Definition Of Preemptive Offer

In Silicon Valley homes are often offered for sale with a "suggested" offer date. This provides an easy way for the seller to weigh competing offers against each other and for potential buyers to prepare themselves to make an offer. However, the seller may decide to give a purchase offer consideration before the published date. He is under no obligation to adhere to the "offer date". One type of preemptive offer is simply one that is made before the published offer date. "Caveat emptor" applies to any promoted offer date.

After a seller decides to offer his home for sale, several things are done to get the home ready for sale. In Silicon Valley these activities most often include getting home inspections performed, correcting certain conditions called out by the inspections, preparing initial marketing materials, opening an escrow account, getting a preliminary title report, staging the home, etc. These activities often take three weeks or more. During these three weeks, active agents may learn that the property is going to be offered for sale. They may alert their buyers to see if they are interested in making an offer. Such an offer is sometimes made before the property is listed on the multiple listing service and would be considered another type of preemptive offer.

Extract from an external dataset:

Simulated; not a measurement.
{"material": "amorphous Ga₃₀Zn₂₉In₂₁Al₂₀ oxide", "family": "amorphous oxide semiconductors", "design": {"base": "In", "second": "Al", "second_percent": 20, "third": "Zn", "third_percent": 29, "fourth": "Ga", "fourth_percent": 30}, "nominal_atomic_percent": {"Al": 8.49, "Ga": 12.74, "In": 8.92, "O": 57.54, "Zn": 12.31}, "method": "One cell of this glass, which learned potentials quenched from the melt and DFT then relaxed. One cell's values scatter about the glass's. Springs kept the hot anions from pairing. So fast a quench leaves more disorder than a real glass has, and the composition may really crystallise or unmix. VASP then calculated the cells in r²SCAN+rVV10 at one k-point, without spin. A cell counts as relaxed if no force is over 0.15 eV/Å. A learned potential proposes how the ions follow a strain or a field, and directions in which it slides are pinned. That can leave one cell's modulus a fifth too high. The moduli are Voigt's averages, an upper bound. Neighbours are counted within 1.32 times the cation's usual distance to its three nearest anions, and their means are over the cations. The mean bond length averages each kind of bond's median. The formation energy is from the elements' crystals and molecules, whose runs had their own cutoff and k-meshes, with no correction. The electrons' responses are plain r²SCAN's. The spectrum is of independent electrons on a finer mesh, with the empty bands raised by HSE06's shift. Tauc's line is fitted where α is 30,000 to 200,000 per cm, and no gap is given where it ends well below the cells' lowest transitions. The index is at 633 nm, from ε∞ in a finite field, with that spectrum's dispersion.", "check_against_measurements": {"summary": "Against measurements on dense films and bulk glasses of oxides and oxynitrides, this method's mean error, and its root-mean-square error in a change, were: density 1% low and 5% (45 cases); Young's modulus 18% low and 21% (29 cases); index 1% high and 3% (34 cases); dielectric constant κ 3% low and 37% (76 cases); Tauc gap 13% low and 23% (31 cases, and 1 with no value). Over amorphous materials of all sorts, they were 1% high and 2% for 50 bond lengths, and 1% high and 13% for 53 coordination numbers. No formation energy or thermal conductivity was compared.", "properties": {"density": {"bar": "met", "least_change_taken_as_resolved": "12%"}, "Young's modulus": {"bar": "missed, with an error in a change of 21% (23% among films), against a bar of 11% and 64% for predicting no change", "least_change_taken_as_resolved": "26%"}, "refractive index": {"bar": "missed, with an error in a change of 4.1% among films, against a bar of 3.5% and 19% for predicting no change", "least_change_taken_as_resolved": "7%"}, "dielectric constant κ": {"bar": "missed, with an error in a change of 37% (45% among films), against a bar of 15% and 90% for predicting no change", "least_change_taken_as_resolved": "57%"}, "mean bond length": {"bar": "missed, with an error in a change of 2.7% among films, against a bar of 2% and 22% for predicting no change", "least_change_taken_as_resolved": "4%"}, "mean coordination number": {"bar": "missed, with an error in a change of 13% (15% among films), against a bar of 10% and 69% for predicting no change", "least_change_taken_as_resolved": "17%"}}}, "atoms_in_the_cell": {"Al": 9, "Ga": 12, "In": 9, "O": 57, "Zn": 12}, "density_g_per_cm3": 5.103, "youngs_modulus_gpa": 106.736, "mean_coordination": 4.667, "mean_bond_length_angstrom": 1.97, "formation_energy_ev_per_atom": -2.095, "bulk_modulus_gpa": 90.977, "shear_modulus_gpa": 40.912, "failures": [], "structure_from_the_learned_potential": {"cubic_cell_side_angstrom": 10.762, "positions_angstrom": {"Al": [[5.451, 8.622, 1.97], [2.806, 9.46, 2.044], [1.87, 8.944, 9.885], [1.345, 6.017, 8.859], [7.657, 1.195, 4.67], [2.554, 2.081, 6.284], [9.256, 2.32, 1.852], [8.951, 1.414, 9.555], [9.799, 8.303, 8.666]], "Ga": [[3.551, 4.915, 3.024], [1.184, 2.786, 9.398], [6.116, 2.091, 8.204], [0.012, 5.562, 6.098], [0.518, 7.797, 3.308], [6.832, 7.041, 9.853], [7.688, 9.525, 0.538], [0.76, 3.034, 3.673], [3.227, 5.173, 6.272], [6.317, 5.945, 3.625], [5.427, 0.456, 2.987], [0.748, 0.61, 1.126]], "In": [[1.859, 10.045, 7.163], [7.318, 9.863, 8.293], [3.839, 8.042, 4.634], [4.123, 8.07, 7.889], [9.5, 5.337, 3.302], [9.636, 9.018, 5.548], [7.614, 4.257, 6.491], [6.386, 1.973, 0.318], [10.061, 1.613, 6.792]], "O": [[5.848, 3.611, 7.262], [0.017, 1.515, 2.78], [0.988, 2.09, 5.355], [10.702, 4.411, 4.642], [3.101, 9.882, 8.948], [7.796, 3.192, 1.18], [1.454, 9.614, 0.686], [5.898, 1.084, 4.614], [3.943, 8.546, 0.968], [8.234, 1.399, 3.018], [5.466, 5.7, 10.412], [4.878, 2.145, 9.615], [0.533, 9.238, 8.739], [7.439, 0.279, 10.297], [10.558, 9.444, 3.692], [10.425, 7.032, 4.931], [7.163, 6.007, 8.121], [2.77, 5.637, 1.521], [5.363, 4.668, 2.728], [1.928, 1.737, 0.052], [9.834, 1.296, 0.422], [8.427, 8.555, 9.723], [4.887, 1.615, 1.703], [2.236, 8.269, 3.24], [2.426, 3.395, 2.974], [6.593, 10.06, 2.104], [5.969, 0.432, 7.505], [10.681, 6.601, 2.043], [0.202, 10.553, 6.071], [9.022, 0.299, 8.145], [3.351, 5.936, 4.591], [5.391, 8.594, 6.1], [3.416, 3.464, 5.89], [10.287, 2.431, 8.744], [7.809, 6.015, 2.501], [2.188, 0.352, 2.496], [8.357, 2.365, 5.789], [5.925, 8.352, 8.819], [7.605, 2.576, 9.211], [3.18, 0.452, 5.975], [7.184, 5.869, 5.239], [8.701, 8.302, 7.203], [8.151, 10.289, 4.935], [1.291, 4.568, 9.897], [10.365, 3.834, 2.059], [2.646, 8.292, 6.407], [9.504, 4.766, 7.144], [8.247, 5.908, 10.604], [5.417, 7.475, 3.315], [4.213, 6.01, 7.55], [1.53, 5.541, 7.129], [10.497, 6.712, 8.91], [2.445, 7.26, 9.562], [4.299, 9.754, 3.166], [2.143, 1.892, 8.037], [6.611, 7.973, 0.744], [9.152, 9.077, 1.517]], "Zn": [[8.728, 10.202, 2.994], [3.054, 2.032, 1.784], [9.001, 5.387, 8.918], [8.958, 7.203, 1.109], [5.438, 4.962, 8.596], [5.054, 10.622, 5.913], [3.408, 0.994, 9.391], [3.839, 6.662, 0.318], [6.842, 7.302, 6.641], [1.016, 4.993, 1.131], [6.875, 4.896, 1.012], [0.963, 0.259, 4.143]]}}, "structure_relaxed_by_dft": {"cubic_cell_side_angstrom": 10.742, "positions_angstrom": {"Al": [[5.459, 8.619, 1.977], [2.811, 9.444, 2.049], [1.867, 8.918, 9.879], [1.351, 5.992, 8.856], [7.631, 1.207, 4.667], [2.543, 2.061, 6.257], [9.231, 2.32, 1.839], [8.919, 1.426, 9.524], [9.787, 8.274, 8.65]], "Ga": [[3.546, 4.903, 3.022], [1.182, 2.763, 9.381], [6.085, 2.093, 8.166], [0.016, 5.552, 6.099], [0.518, 7.788, 3.3], [6.83, 7.021, 9.834], [7.684, 9.524, 0.52], [0.75, 3.021, 3.654], [3.232, 5.156, 6.268], [6.312, 5.933, 3.617], [5.415, 0.477, 2.975], [0.721, 0.58, 1.138]], "In": [[1.848, 10.042, 7.169], [7.306, 9.842, 8.252], [3.833, 8.032, 4.642], [4.12, 8.06, 7.887], [9.481, 5.333, 3.314], [9.611, 9.011, 5.534], [7.601, 4.251, 6.505], [6.361, 1.981, 0.303], [10.044, 1.627, 6.771]], "O": [[5.809, 3.61, 7.22], [0.007, 1.493, 2.759], [0.979, 2.082, 5.336], [10.7, 4.409, 4.635], [3.099, 9.856, 8.947], [7.778, 3.187, 1.162], [1.448, 9.57, 0.705], [5.874, 1.109, 4.609], [3.956, 8.549, 0.965], [8.214, 1.422, 3.022], [5.453, 5.686, 10.401], [4.85, 2.17, 9.586], [0.529, 9.224, 8.74], [7.408, 0.296, 10.249], [10.542, 9.439, 3.685], [10.396, 7.022, 4.925], [7.158, 5.983, 8.108], [2.759, 5.656, 1.534], [5.361, 4.643, 2.717], [1.916, 1.702, 0.047], [9.792, 1.287, 0.407], [8.417, 8.542, 9.703], [4.864, 1.612, 1.671], [2.242, 8.255, 3.246], [2.416, 3.39, 2.953], [6.595, 10.064, 2.09], [5.933, 0.423, 7.49], [10.659, 6.583, 2.039], [0.196, 10.534, 6.07], [8.991, 0.316, 8.11], [3.356, 5.931, 4.589], [5.386, 8.578, 6.096], [3.406, 3.445, 5.865], [10.258, 2.437, 8.728], [7.804, 6.011, 2.493], [2.195, 0.35, 2.503], [8.337, 2.372, 5.781], [5.921, 8.344, 8.812], [7.583, 2.601, 9.167], [3.155, 0.433, 5.928], [7.195, 5.851, 5.228], [8.686, 8.281, 7.188], [8.118, 10.276, 4.925], [1.305, 4.546, 9.895], [10.332, 3.825, 2.059], [2.632, 8.284, 6.411], [9.501, 4.722, 7.142], [8.244, 5.888, 10.589], [5.417, 7.47, 3.319], [4.222, 6.006, 7.543], [1.54, 5.512, 7.133], [10.484, 6.685, 8.894], [2.444, 7.24, 9.554], [4.307, 9.737, 3.173], [2.13, 1.852, 8.009], [6.618, 7.958, 0.756], [9.165, 9.089, 1.497]], "Zn": [[8.727, 10.206, 2.979], [3.032, 2.031, 1.757], [8.994, 5.333, 8.919], [8.944, 7.202, 1.104], [5.426, 4.93, 8.596], [5.037, 10.601, 5.882], [3.41, 0.979, 9.398], [3.835, 6.659, 0.324], [6.836, 7.277, 6.627], [1.012, 4.984, 1.138], [6.859, 4.89, 1.013], [0.991, 0.253, 4.155]]}}, "run_times": ["melt and quench on the learned potential PET-MAD-S 1.6 (with VASP's single points, to correct its pressure), 6 runs (99 to 101 atoms): 2,155 to 3,870 s each on 16 vCPUs (AMD EPYC, Intel Xeon).", "r²SCAN+rVV10 relaxation in VASP, 6 runs (99 to 101 atoms): 871 to 7,910 s each on 16 vCPUs (AMD EPYC).", "r²SCAN response to a field in VASP, 4 runs (99 to 101 atoms): 1,295 to 2,804 s each on 16 vCPUs (AMD EPYC, Intel Xeon).", "r²SCAN+rVV10 force constants in VASP, 4 runs (99 to 101 atoms): 1,203 to 2,801 s each on 16 vCPUs (AMD EPYC).", "r²SCAN+rVV10 elastic constants in VASP, 6 runs (99 to 101 atoms): 2,144 to 3,846 s each on 16 vCPUs (AMD EPYC, Intel Xeon).", "HSE06 levels in VASP, 4 runs (99 to 101 atoms): 229 to 365 s each on 16 vCPUs (AMD EPYC, Intel Xeon).", "r²SCAN optical spectrum in VASP, 4 runs (99 to 101 atoms): 1,697 to 2,660 s each on 16 vCPUs (AMD EPYC, Intel Xeon)."]}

In both instances, the decision to accept or even consider the preemptive offer is made by the sellers, typically after asking the opinion of their real estate agent. Their real estate agent is required to present any offer to the sellers even if it is received before the offer date.

Preemptive Strategy

For a preemptive offer to be accepted it will have to have a strong appeal to the sellers. Generally, this will mean that the offer has very few contingencies and has a very good purchase price. The sellers will weigh this preemptive offer against their expectations and desires. If the preemptive offer has been crafted to meet the sellers' expectations and desires, the sellers can decide to accept the offer, being under NO obligation to stick to any "offer date".

Unless there are compelling reasons, both the buyers and the sellers will rely heavily on the advice given them by their real estate agents. The buyer has decided to make a compelling offer that minimizes his risk without costing more than necessary. The seller must judge any risks in the offer and weigh the price and terms of the offer against possible future offers. The experience and personal network of their agents is very important in both preparing the offer and deciding whether to accept it.

One of the typical contingencies in a purchase offer which must be weighed is either a loan contingency or an appraisal contingency. Even though the buyer may have been pre-qualified or pre-approved that doesn't guarantee that the mortgage underwriting will approve the loan on that specific property. Both the buyer and the seller must judge whether a loan will be approved and consider any fallback plans if it isn't approved. A major factor is the amount of down payment made.

A possible alternative to a loan contingency is an appraisal contingency. If the appraisal performed by the lender meets the specified value, then the contingency does not prevent the contract from being enforced but provides a degree of risk removal for the buyer.

Another typical contingency is a property inspection. Generally, the seller has performed some property inspections before any offers are received. There may have been some issues found which have an unknown repair cost which may need a specialist to estimate. Again, the experience of the real estate agents and their networks are key to judging the risk.